TASK BRIEF: The data below holds the lines to copy: everything from the line containing "O-deficient site (V_O)" to the line containing "(ref. TiO and", both ends included, set down exactly.

- Opening Delimiter -

formula & symmetry & system & expt. & method & remark & result \\
\hline
beta-AuSe & - & - & volume 23.02 Å³/atom (diffraction) & r²SCAN+rVV10 & - & cell volume per atom 23.4 Å³/atom \\
Sr2BN2F & No. 62 & - & - & DFT (r2SCAN) & - & dν/dP of the highest-wavenumber mode 9.8 cm-1/GPa; mode Grüneisen parameter γ of the highest optical phonon 0.40; min. Grüneisen γ (modes ≥ 50 cm-1) -1.4; bulk modulus 73 GPa \\
BaZnCr2O8 & No. 148 & at a temperature of 600 K & - & DFT (r2SCAN) & - & phononic part of the thermal conductivity for heat flow along the crystallographic a axis 1.3 W m⁻¹ K⁻¹; phonon thermal conductivity along b 1.3 W m⁻¹ K⁻¹; c-axis lattice thermal conductivity 0.92 W m⁻¹ K⁻¹ \\
CaTiIrO6 & P-31c & - & - & DFT (r2SCAN) & has imaginary modes & most negative phonon frequency -56 cm⁻¹; highest lattice vibrational frequency 712 cm⁻¹ \\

DFT results

* BiSbSeTe2 (space group P2/m, monoclinic), 2D slab, layer number N = 1: rev-vdW-DF2 E_vac − E_CBM 4.60 eV
* MoTe4Br (space group P-1, triclinic), 2D slab, 2 monolayers: LAK E_vac − E_CBM 3.79 eV
* YBi2SbS6 (space group Cm), sheet, 1 layer: HSE06@PBE (remark: doubtful) E_vac − E_CBM 4.59 eV
* diamond-cubic Ge(001) surface (space group Fd-3m, cubic), H-capped slab of thickness 7.1 Å: LDA E_vac − E_CBM 3.05 eV
* SrAs2O6 (space group P-31m), (11-20) surface, 4.9 Å film: PBE E_vac − E_CBM 3.54 eV
* InGaN2(010) surface (space group Cm, monoclinic), 5.0 Å slab: PBEsol E_vac − E_CBM 4.75 eV
* Al2NP (space group P3m1), (11-20) surface, 8.6 Å film: r2SCAN E_vac − E_CBM 3.67 eV
* Ga2TeSe (space group P3m1, trigonal), 2D slab, 2 monolayers: LDA (remark: doubtful) E_vac − E_CBM 4.78 eV
* AlBN2(11-20) surface (space group P3m1, trigonal), 7.2 Å slab: PBE E_vac − E_CBM 2.52 eV
* beta-LiAsSe2(010) surface, 5.4 Å slab: PBEsol E_vac − E_CBM 4.40 eV
* LiGaSe2(11-20) surface (space group R3m, rhombohedral), 4.1 Å slab: MS2 E_vac − E_CBM 3.51 eV
* Al2SiO5(001) surface (space group Cmcm, orthorhombic), 4.5 Å slab: PBEsol E_vac − E_CBM 2.49 eV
Simulation summary

In the lab, unstrained B3V2 (Cmcm) shows a volume of 8.41 Å³/atom (diffraction). When orthorhombic B3V2 (Cmcm, No. 63) (-2% biaxial strain in the (001) plane) is calculated with r2SCAN+D3(BJ), the volume is 7.8 Å³ per atom.
When monoclinic Br4Cl2Cs5Rb (C2/m, No. 12) is calculated with PBEsol, the volume is 43.7 Å³ per atom.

{"compound": "Rh1 Sb1 Se3", "space_group": "Pnma", "method": "r2SCAN meta-GGA", "E_above_hull [meV atom⁻¹]": 24, "cohesive energy (E_coh) [eV per atom]": 3.54, "crystal density [g/cm³]": 6.63, "SOC-corrected formation energy [eV per atom]": -0.425}
{"compound": "Sr2Bi4Sb", "space_group": "Fmmm", "method": "r²SCAN+rVV10", "absorptive part of the interband relative permittivity at 3 eV": 4.4, "absorptive part of the interband relative permittivity at 5 eV": 5.4}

titania, (101) film, around 10 angstroms thick, outermost oxygen swapped out for sulfur
functional: PBEsol
average nearest-neighbor distance: 1.903 Å
distance between the outermost atomic planes: 10.17 Å
distance from a substituent to the closest unsubstituted atom of the slab: 2.261 Å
O-deficient site (V_O) with 2 H added, close to the a-HfO$_{2}$/a-InGaZn$_{4}$O$_{7}$ interface, 1.0 Å from interface 1 on the amorphous HfO$_{2}$ side | HISS (remark: one site in one model; one charge is only metastable; the passivant doesn't stay bonded at the defect; the defect moves or rebonds away from this site; its depth differs with its charge; the same calculation in HSE06 missed its lab check) | trap energy E$_{T}$ − E$_{V}$ for the +4/0 transition, with respect to the a-InGaZn$_{4}$O$_{7}$ valence band: 3.87 eV
an O vacancy near the interface of amorphous Al2O3 on amorphous InGaZn4O7, 0.2 Å into the amorphous InGaZn4O7 from interface 2, at a site bonded to 1 Al + 1 In + 1 Zn | HISS (remark: one site in one model; the glass itself may hold the carrier; a lower structure may be missing; the same calculation in HSE06 missed its lab check) | trap energy E$_{T}$ − E$_{V}$ for the +2/0 transition, with respect to the a-InGaZn$_{4}$O$_{7}$ valence band: 2.88 eV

{"formula": "ordered Zr0.4Ti0.6O", "sg": "C2/m, no. 12", "xc": "DFT (PBEsol)", "density of states within about 0.4 eV of the Fermi energy [states/eV per atom]": 0.435, "E_mix (ref. TiO and ZrO, both C2/m) [meV atom⁻¹]": 58.54}
{"formula": "Rh2KAs2 (100) surface", "sg": "I4/mmm, no. 139", "case": "7.9 Å thick film", "xc": "MS0", "remark": "doubtful: it includes the strain energy of another functional's geometry", "surface energy [J/m2]": 1.06}
{"formula": "ordered Mg0.5Zn0.5O", "sg": "C222, no. 21", "case": "neutral vacancy on the oxygen sublattice (V_O) (site 1 of 2), relative to the pure elements, supercell of 24 atoms", "xc": "HSE06 hybrid DFT", "energy of formation [eV]": 4.98}
{"formula": "FeGe2", "case": "(100) film, about 9 Å thick, with Sn for the outermost Ge", "xc": "DFT (PBEsol)", "E_vac − E_F [eV]": 4.30}
{"formula": "GaRhPu", "sg": "P31m, no. 157", "case": "neutral helium interstitial defect (He_i), relative to the pure elements, supercell of 27 atoms", "xc": "DFT (PBEsol)", "remark": "not the ground state", "energy of formation [eV]": 2.53}
{"formula": "In3P2As", "sg": "P63mc", "case": "neutral P vacancy (site 1 of 2), 36-atom cell, from the pure elements", "xc": "DFT (PBEsol)", "remark": "doubtful", "energy of formation [eV]": 2.41}
{"formula": "AlPt7Ge2", "sg": "I4/mmm, no. 139", "xc": "DFT (PBEsol)", "density of states within about 0.2 eV of the Fermi energy [states/eV per atom]": 0.451, "G_Hill [GPa]": 61.69, "E_Hill [GPa]": 169.2, "elastic stiffness constant C11 [GPa]": 289.6, "elastic stiffness constant C12 [GPa]": 191.6, "elastic stiffness constant C13 [GPa]": 194.8}
{"formula": "USbS", "sg": "P4/nmm", "xc": "PBEsol+SOC", "calculated electronic band gap [eV]": 0.00}
{"formula": "Ga4TeSeS2", "sg": "Pm", "case": "sheet, 1 layer", "xc": "mTASK", "remark": "doubtful", "EA [eV]": 2.70}
{"formula": "UIr3", "sg": "Pm-3m", "case": "(111) surface, 9.2 Å film", "xc": "HSEsol", "calculated electronic band gap [eV]": 0.00, "experiment": "bulk UIr3 (AuCu3 type, Pm-3m): band gap = 0 eV (a metal, no gap)"}
{"formula": "Ga5NiIr6", "sg": "Immm, no. 71", "xc": "DFT (PBEsol)", "lowest zone-centre optic mode frequency (negative when imaginary) [cm^-1]": 74.32}
{"formula": "A15 PtMo3", "case": "scandium dopant on a molybdenum site (Sc_Mo), 1 in every 24 substituted", "xc": "r2SCAN+SOC", "density of states within about 0.4 eV of the Fermi energy [states/eV per atom]": 0.970}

- Closing Delimiter -

WORKED SOLUTION:
O-deficient site (V_O) with 2 H added, close to the a-HfO$_{2}$/a-InGaZn$_{4}$O$_{7}$ interface, 1.0 Å from interface 1 on the amorphous HfO$_{2}$ side | HISS (remark: one site in one model; one charge is only metastable; the passivant doesn't stay bonded at the defect; the defect moves or rebonds away from this site; its depth differs with its charge; the same calculation in HSE06 missed its lab check) | trap energy E$_{T}$ − E$_{V}$ for the +4/0 transition, with respect to the a-InGaZn$_{4}$O$_{7}$ valence band: 3.87 eV
an O vacancy near the interface of amorphous Al2O3 on amorphous InGaZn4O7, 0.2 Å into the amorphous InGaZn4O7 from interface 2, at a site bonded to 1 Al + 1 In + 1 Zn | HISS (remark: one site in one model; the glass itself may hold the carrier; a lower structure may be missing; the same calculation in HSE06 missed its lab check) | trap energy E$_{T}$ − E$_{V}$ for the +2/0 transition, with respect to the a-InGaZn$_{4}$O$_{7}$ valence band: 2.88 eV

{"formula": "ordered Zr0.4Ti0.6O", "sg": "C2/m, no. 12", "xc": "DFT (PBEsol)", "density of states within about 0.4 eV of the Fermi energy [states/eV per atom]": 0.435, "E_mix (ref. TiO and ZrO, both C2/m) [meV atom⁻¹]": 58.54}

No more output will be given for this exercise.